UNLIMITED UPSIDE: Kirk Bradley is the first participant in Business North Carolina's Power List Interview feature in which High Point University President Nido Qubein talks with some of the state's most influential leaders.

AuthorQubein, Nido

Kirk Bradley is CEO of Lee-Moore Capital, a Sanford-based real-estate development company with projects including Governors Club and Triangle Innovation Point. He has a bachelor's degree from the University of Georgia and a Duke University MBA. The Chapel Hill resident was appointed to the UNC Board of Governors in 2021.

During the interview, Qubein told Bradley, "Any organization or city or community or state, to be truly ready for the future, must have leaders like you who care deeply about it and who invest themselves in every way."

This story includes excerpts from Bradley's interview and was lightly edited for clarity.

What are you focused on at your company?

The biggest thing we are working on is Mosaic, which is a gateway to Chatham Park, the 8,500-acre project being built around Pittsboro. We're doing a 750,000-square-foot mixed-use urban development with buildings that will be one to six stories. It's going to be the heart of the projects around Chatham Park.

What's your view of North Carolina's future?

I'm very excited for the next 20 years with what's happening with our business climate.

----------

What you should do >> According to the Kirk Bradley interview, how large is the Chatham Park project being built around Pittsboro?

Data below >>
----------

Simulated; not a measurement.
{"property": "wetting of a surface by a metal: the energies of its first pseudomorphic layers", "metal": "W", "substrate": "Au(111)", "series": ["Whole layers on Au(111), by the metal", "Whole layers of W, by the substrate"], "slab": "The slab was cut from the bulk crystal, and its lowest 2 atoms are held. Its cell has 8 atoms.", "method": "Plane-wave PAW DFT, with a dipole correction, a 17×17 k-mesh and 0.15 eV of Gaussian smearing, from which the energies are extrapolated to none. r²SCAN+rVV10 (cutoff 450 eV) chose the structures. PBEsol (420 eV), rev-vdW-DF2 (420 eV) and RPBE (420 eV) relaxed those again wherever they give a value, with no wider search. Each of these has its own lattice constant. In the DFT code each final energy had a search for lower electronic states with collinear spins, which doesn't try every magnetic order. There is no spin–orbit, zero-point or thermal term, and no vibrations were calculated. The free atom is in each method's lowest state, which needn't be the real atom's.", "search": "Each layer has one atom in the face's smallest cell. It was relaxed from each deep hollow of the best stack so far. Each method then relaxed the best again from a shifted start with no symmetry, while the other places may be saddles. The buried layer began as the first, with its atom and the substrate's top one swapped. The face's smallest cell allows nothing with a longer period, such as a slightly denser or looser layer, a dislocation, a ripple, or an alloy or antiferromagnetic order within a layer, any of which could lie lower. The clean face is unreconstructed too, which favours wetting where the real one reconstructs.", "definitions": "A layer's energy is the best stack's with it less the best without it, for each atom, over the unstrained bulk metal. If the first is negative, a whole layer is lower than large islands on this bare surface, so the metal wets it in equilibrium. If it's positive, this pseudomorphic layer alone doesn't wet.", "known_errors": "This method missed our own mark against measurements. In r²SCAN+rVV10 the first layer's sign gave the observed growth in 29 of 35 pairs, and wrongly said 'wets' in 1 and 'does not wet' in 5, while guessing that metals alone are wetted gets 29. Most of the latter misses are cobalt's. Real growth needn't be in equilibrium, and no nitride or carbide was among those pairs. On twelve of their own faces, metals' layers, which should be zero, were within 0.04 eV of it (about 1% of their cohesive energies). The smallest cell can hold a layer that isn't stable. For 30 random pairs, r²SCAN+rVV10 relaxed the stacks again in a 2×2 cell, with no symmetry and from two starts. Four first layers fell by over 0.05 eV for each small cell (at most 0.31 eV, or 4% of that metal's cohesive energy), though none changed its sign. Eight stacks of two fell by over 0.05 eV (at most 0.96 eV, or 13%), including all three on nitrides and carbides, and two second layers' energies changed their signs. Stacks of three weren't tried. Growing a stack layer by layer can miss a lower one. Building the stacks whole as well, for 8 random pairs on each of five sorts of metal face, this one included, lowered a stack of two or three for 3 pairs, all on hcp (0001), by at most 0.04 eV (1% of the cohesive energy).", "layers'_energies_over_the_bulk_metal_eV": {"layer 1": {"r²SCAN+rVV10": 1.95, "PBEsol": 1.78, "rev-vdW-DF2": 1.82, "RPBE": 1.96}, "layer 2": {"r²SCAN+rVV10": -0.05, "PBEsol": -0.01, "rev-vdW-DF2": -0.08, "RPBE": -0.19}, "layer 3": {"r²SCAN+rVV10": 0.46, "PBEsol": 0.41, "rev-vdW-DF2": 0.44, "RPBE": 0.49}}, "agreement_on_the_sign": {"layer 1": "all 4 methods agree", "layer 2": "too close to tell, as a value is within 0.04 eV of zero", "layer 3": "all 4 methods agree"}, "first_layer's_change_of_the_surface_energy_J_per_m2": {"r²SCAN+rVV10": 4.29, "PBEsol": 3.94, "rev-vdW-DF2": 3.94, "RPBE": 4.12}, "first_layer's_binding_against_free_atoms_eV": {"r²SCAN+rVV10": 6.4, "PBEsol": 7.37, "rev-vdW-DF2": 6.91, "RPBE": 5.69}, "first_layer_buried_under_the_substrate's_top_layer_over_lying_on_it_eV": {"r²SCAN+rVV10": -0.78, "PBEsol": -0.81, "rev-vdW-DF2": -0.81, "RPBE": -0.86}, "free_atom's_unpaired_electrons": {"r²SCAN+rVV10": 6.0, "PBEsol": 6.0, "rev-vdW-DF2": 6.0, "RPBE": 6.0}, "bulk_metal_cohesive_energy_eV": {"r²SCAN+rVV10": 8.35, "PBEsol": 9.14, "rev-vdW-DF2": 8.73, "RPBE": 7.65}, "in_r²SCAN+rVV10": {"surface_cell_ang": [[2.9, 0.0], [1.45, 2.511]], "bulk_metal": "bcc, with a = 3.162 Å", "principal_strains_of_the_layers_percent": {"against its own bcc (110)": [12.3, -8.3], "against fcc (111) at the same volume per atom": [2.9, 2.9]}, "clean_slab": {"work_function_eV": 5.26}, "with 1 layer": {"neighbours_beneath_from_the_first_layer_up": ["3 Au at 2.79 Å, and straight above Au at a depth of 6.99 Å"], "top_layer's_other_places_over_this_one_eV": {"3 Au at 2.80 Å, and straight above Au at a depth of 4.64 Å": 0.03}, "bader_charges_from_the_first_layer_up_e": [0.33], "Hirshfeld_moments_from_the_first_layer_up_muB": [0.0], "top_layer's_d_band_centre_within_-10_to_8_eV_of_the_Fermi_level_eV": 0.02, "work_function_eV": 5.77, "atoms_ang": ["Au 1.450 0.837 2.000", "Au 2.900 1.674 4.368", "Au 0.000 0.000 6.729", "Au 1.450 0.838 9.103", "Au 2.900 1.675 11.475", "Au 0.000 0.002 13.851", "Au 1.450 0.839 16.235", "Au 2.900 1.676 18.616", "W 4.349 2.513 20.843"]}, "with 2 layers": {"neighbours_beneath_from_the_first_layer_up": ["1 Au at 2.83 Å and 2 Au at 2.88 Å, and straight above Au at a depth of 7.08 Å", "2 W at 2.50 Å"], "bader_charges_from_the_first_layer_up_e": [0.33, -0.03], "Hirshfeld_moments_from_the_first_layer_up_muB": [0.0, 0.0], "top_layer's_d_band_centre_within_-10_to_8_eV_of_the_Fermi_level_eV": 0.15, "work_function_eV": 4.56, "atoms_ang": ["Au 1.450 0.837 2.000", "Au 2.900 1.674 4.368", "Au -0.003 0.004 6.730", "Au 1.446 0.846 9.106", "Au 2.895 1.688 11.480", "Au -0.002 0.019 13.857", "Au 1.452 0.861 16.239", "Au 2.916 1.708 18.618", "W 4.319 2.518 20.938", "W 6.510 3.783 22.974"]}, "with 3 layers": {"neighbours_beneath_from_the_first_layer_up": ["3 Au at 2.82 Å, and straight above Au at a depth of 7.03 Å", "2 W at 2.65 Å", "2 W at 2.58 Å, and straight above W at a depth of 4.34 Å"], "bader_charges_from_the_first_layer_up_e": [0.31, 0.06, -0.04], "Hirshfeld_moments_from_the_first_layer_up_muB": [0.0, 0.0, 0.0], "top_layer's_d_band_centre_within_-10_to_8_eV_of_the_Fermi_level_eV": 0.09, "work_function_eV": 4.77, "atoms_ang": ["Au 1.450 0.837 2.000", "Au 2.900 1.674 4.368", "Au -0.003 0.002 6.729", "Au 1.442 0.841 9.104", "Au 2.889 1.680 11.477", "Au -0.013 0.009 13.853", "Au 1.432 0.847 16.238", "Au 2.890 1.691 18.614", "W 4.336 2.527 20.887", "W 6.586 3.826 23.102", "W 8.813 5.112 25.231"]}, "with the buried layer": {"top_atoms_ang": ["Au -0.001 0.000 13.867", "Au 1.449 0.837 16.240", "W 2.899 1.674 18.470", "Au 5.798 3.348 20.732"]}}, "run_times": ["r²SCAN+rVV10 relaxation of a bulk metal in the DFT code, 2 runs (1 atoms): 8 to 9 s each on 8 vCPUs (AMD EPYC).", "r²SCAN+rVV10 relaxation of a clean slab (8 atoms): 70 s on 16 vCPUs (AMD EPYC).", "r²SCAN+rVV10 relaxation of whole layers, with the search for lower states, in the DFT code, 7 runs (9 to 11 atoms): 127 to 417 s each on 8 vCPUs (AMD EPYC).", "r²SCAN+rVV10 relaxation of whole layers from a shifted start, with no symmetry, in the DFT code, 4 runs (9 to 11 atoms): 55 to 178 s each on 8 vCPUs (AMD EPYC).", "PBEsol relaxation of a bulk metal in the DFT code, 2 runs (1 atoms): 7 to 8 s each on 8 vCPUs (AMD EPYC).", "PBEsol relaxation of a clean slab (8 atoms): 6 s on 16 vCPUs (AMD EPYC).", "PBEsol relaxation of whole layers, with the search for lower states, in the DFT code, 4 runs (9 to 11 atoms): 78 to 125 s each on 8 vCPUs (AMD EPYC).", "PBEsol relaxation of whole layers from a shifted start, with no symmetry, in the DFT code, 4 runs (9 to 11 atoms): 41 to 147 s each on 8 vCPUs (AMD EPYC).", "rev-vdW-DF2 relaxation of a bulk metal in the DFT code, 2 runs (1 atoms): 7 to 12 s each on 8 vCPUs (AMD EPYC).", "rev-vdW-DF2 relaxation of a clean slab (8 atoms): 6 s on 16 vCPUs (AMD EPYC).", "rev-vdW-DF2 relaxation of whole layers, with the search for lower states, in the DFT code, 4 runs (9 to 11 atoms): 100 to 209 s each on 8 vCPUs (AMD EPYC).", "rev-vdW-DF2 relaxation of whole layers from a shifted start, with no symmetry, in the DFT code, 4 runs (9 to 11 atoms): 40 to 170 s each on 8 vCPUs (AMD EPYC).", "RPBE relaxation of a bulk metal in the DFT code, 2 runs (1 atoms): 7 s each on 8 vCPUs (AMD EPYC).", "RPBE relaxation of a clean slab (8 atoms): 7 s on 16 vCPUs (AMD EPYC).", "RPBE relaxation of whole layers, with the search for lower states, in the DFT code, 4 runs (9 to 11 atoms): 69 to 200 s each on 8 vCPUs (AMD EPYC).", "RPBE relaxation of whole layers from a shifted start, with no symmetry, in the DFT code, 4 runs (9 to 11 atoms): 34 to 141 s each on 8 vCPUs (AMD EPYC).", "r²SCAN+rVV10 single point of a clean slab, with the search for lower states, in the DFT code (8 atoms): 63 s on 16 vCPUs (AMD EPYC).", "r²SCAN+rVV10 states of a free atom in the DFT code (1 atoms): 31 s on 8 vCPUs (AMD EPYC).", "PBEsol single point of a clean slab, with the search for lower states, in the DFT code (8 atoms): 35 s on 16 vCPUs (AMD EPYC).", "PBEsol states of a free atom in the DFT code (1 atoms): 13 s on 8 vCPUs (AMD EPYC).", "rev-vdW-DF2 single point of a clean slab, with the search for lower states, in the DFT code (8 atoms): 36 s on 16 vCPUs (AMD EPYC).", "rev-vdW-DF2 states of a free atom in the DFT code (1 atoms): 30 s on 8 vCPUs (AMD EPYC).", "RPBE single point of a clean slab, with the search for lower states, in the DFT code (8 atoms): 32 s on 16 vCPUs (AMD EPYC).", "RPBE states of a free atom in the DFT code (1 atoms): 13 s on 8 vCPUs (AMD EPYC)."]}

----------

Reply >> 8,500 acres